The Strange, Sensorial Sculptures of Adeline de Monseignat

Pin It

The Dutch-Monegasque artist who specialises in anthropomorphising hunks of glass tells AnOther about her latest works

Dutch-Monegasque artist Adeline de Monseignat specialises in creating work which straddles the uncanny, the alluring and the utterly strange. Monseignat is currently based in London, where her inclusion in the Saatchi Gallery’s UK/RAINE exhibition, which is designed to support emerging artists from the UK and Ukraine, is just one of many recent triumphs. The artist’s bold, sculptural works have been included in numerous shows this year, at institutions from the Ronchini Gallery, which represents her, to the Cob Gallery and Art Brussels, and the fervour doesn’t show any sign of slowing.

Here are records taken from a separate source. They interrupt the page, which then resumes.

## amorphous 68.8ZrO2–25.4HfO2–5.8Nb2O5 (mol%)
ML-r²SCAN+rVV10 results
remark: a learned potential made the glass
density ρ: 6.39 g/cc

## amorphous S21Te55Ge24
ML-r²SCAN+rVV10 results
remark: a learned potential made the glass
density ρ: 4.78 g/cc

## amorphous Hf69Al26Sc5 oxynitride with 6% N
ML-r²SCAN+rVV10 results
remark: a learned potential made the glass
density ρ: 8.05 g/cc

## Ta68Zr24Cu8 metallic glass
ML-r²SCAN results
remark: a learned potential made the glass
density ρ: 13.10 g/cc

Estimates from a network trained on simulations for possibly hypothetical materials (not simulated directly)

ML-r²SCAN+rVV10 gives the (40-1) facet of CuLiTe3Ti (space group C2/m, monoclinic) (from the bulk band edges) an ionization potential of 4.76 eV. ML-DD-RSH-CAM gives a missing O atom in AcBi11O36PbSc10Ti (space group P1, triclinic) (remark: further charges may be stable) a transition level above valence band (+1/0) of 3.27 eV. ML-r²SCAN+rVV10 gives the In (101) [I4/mmm]/BAs (110) [F-43m] interface (remark: this method failed a lab check) a work of separation of 1.12 J/m². ML-r²SCAN with HSE06 band edges predicts that ScPd3 on a ZnTe (110) substrate (remark: this method failed a lab check) has an electron barrier of 0.98 eV. ML-r2SCAN predicts that FeGe2Ti (space group Pbam, orthorhombic) (remark: without LO-TO splitting) has a highest zone-center phonon of 321 cm-1. ML-HSE06 with spin–orbit coupling predicts that In0.5Ga0.5Sb/In0.5Ga0.5As on InP(001) (remark: this method failed a lab check) has a hole barrier from the first layer into the second of 1.01 eV. ML-r2SCAN predicts that Ti3Ni4Sb4 (space group I-42m) (temperature: 300) has a mean lattice thermal conductivity with one isotope of each element at 300 K by the Boltzmann equation in r2SCAN of 11.4 W/(m K). ML-r2SCAN gives the interface between largely disordered LuNb and a-HfO2 (remark: a learned potential made the glass) a unrelaxed work of separation of 4.28 J/m². ML-r²SCAN+rVV10 gives Ga4MgMnSe8 (space group P-4, tetragonal) an electron effective mass of 0.32 m_e. ML-r²SCAN+rVV10 predicts that I4/mmm Na2HgO2(001) on P213 RuSi(100) (remark: this method failed a lab check) has a work of separation of 1.52 J/m². ML-r2SCAN predicts that amorphous Co63Fe20Y17 (remark: a learned potential made the glass; the modulus is about 15% above a fully relaxed glass's) has a Young's modulus of 105 GPa. ML-r²SCAN+rVV10 gives non-crystalline (SiO2)0.54(Bi2O3)0.135(BaO)0.233(B2O3)0.092 (remark: a learned potential made the glass) a density of 4.58 g/cm³. ML-r2SCAN gives Mg2Cu3As (space group R-3m) a predicted band gap of 0.00 eV. ML-r²SCAN, quasi-harmonic to first order predicts that AuNSc4Sn (space group Cmcm, orthorhombic) has a mean linear thermal expansion at 300 K by r2SCAN of 10.4 10⁻⁶/K. ML-RPBE gives the (111) surface of UPt5Sc2 (space group Cm) an adsorption energy of H by RPBE of -0.32 eV. ML-r²SCAN+rVV10 with HSE06 band edges predicts that C at the O position in O3PdSe (space group C2/m, monoclinic) (remark: further charges may be stable) has a transition level above valence band (0/-1) of 1.53 eV. ML-r²SCAN+rVV10 gives NaSbTe2 (space group R-3m, rhombohedral) a mean lattice thermal conductivity with one isotope of each element at 300 K by the Boltzmann equation in r2SCAN of 1.24 W/(m K). ML-r2SCAN gives Nb on a BP (001) substrate an interface energy of 0.56 J/m². ML-r²SCAN+U gives Ca2CuF8Mn (space group C2, monoclinic) a predicted band gap of 1.27 eV. ML-r²SCAN+rVV10 predicts that non-crystalline Si0.7Ba0.2La0.1O0.857N0.595 (remark: a learned potential made the glass) has a Young's modulus of 91 GPa. ML-r2SCAN gives crystalline NiMoC2 on amorphous HfO2 (remark: a learned potential made the glass) a unrelaxed work of separation of 1.48 J/m². ML-PBEsol with spin–orbit coupling predicts that Bi2Tl (space group P6/mmm, hexagonal) has a resistivity at 300 K of 40.7 μΩ cm. ML-r2SCAN predicts that Al7Au4GaPt4 (space group P4/mmm, tetragonal) has a resistivity at 300 K of 13.8 μΩ cm. an ML model of a dielectric-dependent hybrid with spin–orbit coupling predicts that a β-Al1.25In0.5Ga0.25O3/β-(InxGa1−x)2O3 (x = 0.125) heterostructure, pseudomorphic on β-Ga2O3(010) (remark: this method failed a lab check) has an electron barrier from the first layer into the second of -0.63 eV.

The most powerful ideas circulating in her practice are those which produce her ‘creaptures’ – hybrid creature-sculptures whose physical appearance and uncomfortable symbolic potential both attract and repel viewers in equal measure. Silently seductive and tantalising in their tactility, Adeline’s glass spheres, each filled with vintage fur, are incredibly intriguing: such ‘creaptures’ operate in the interstices between the animate and inanimate, neither fully subject nor object. They provoke in the viewer a sense of radical uncertainty, and in some cases, insecurity, concerning the distinctions between being alive and being dead, Adeline’s creaptures seem to inhabit the eternal interim between life and death. Lonely Loleta is the most ambitious of such ‘creaptures’, concealing as it does a kinetic element, or small motor, meaning that she/it appears to be breathing. Subtle and yet unmistakable, such movement arouses in the viewer a kind of visceral thrill.

On ‘the essence’ of her work…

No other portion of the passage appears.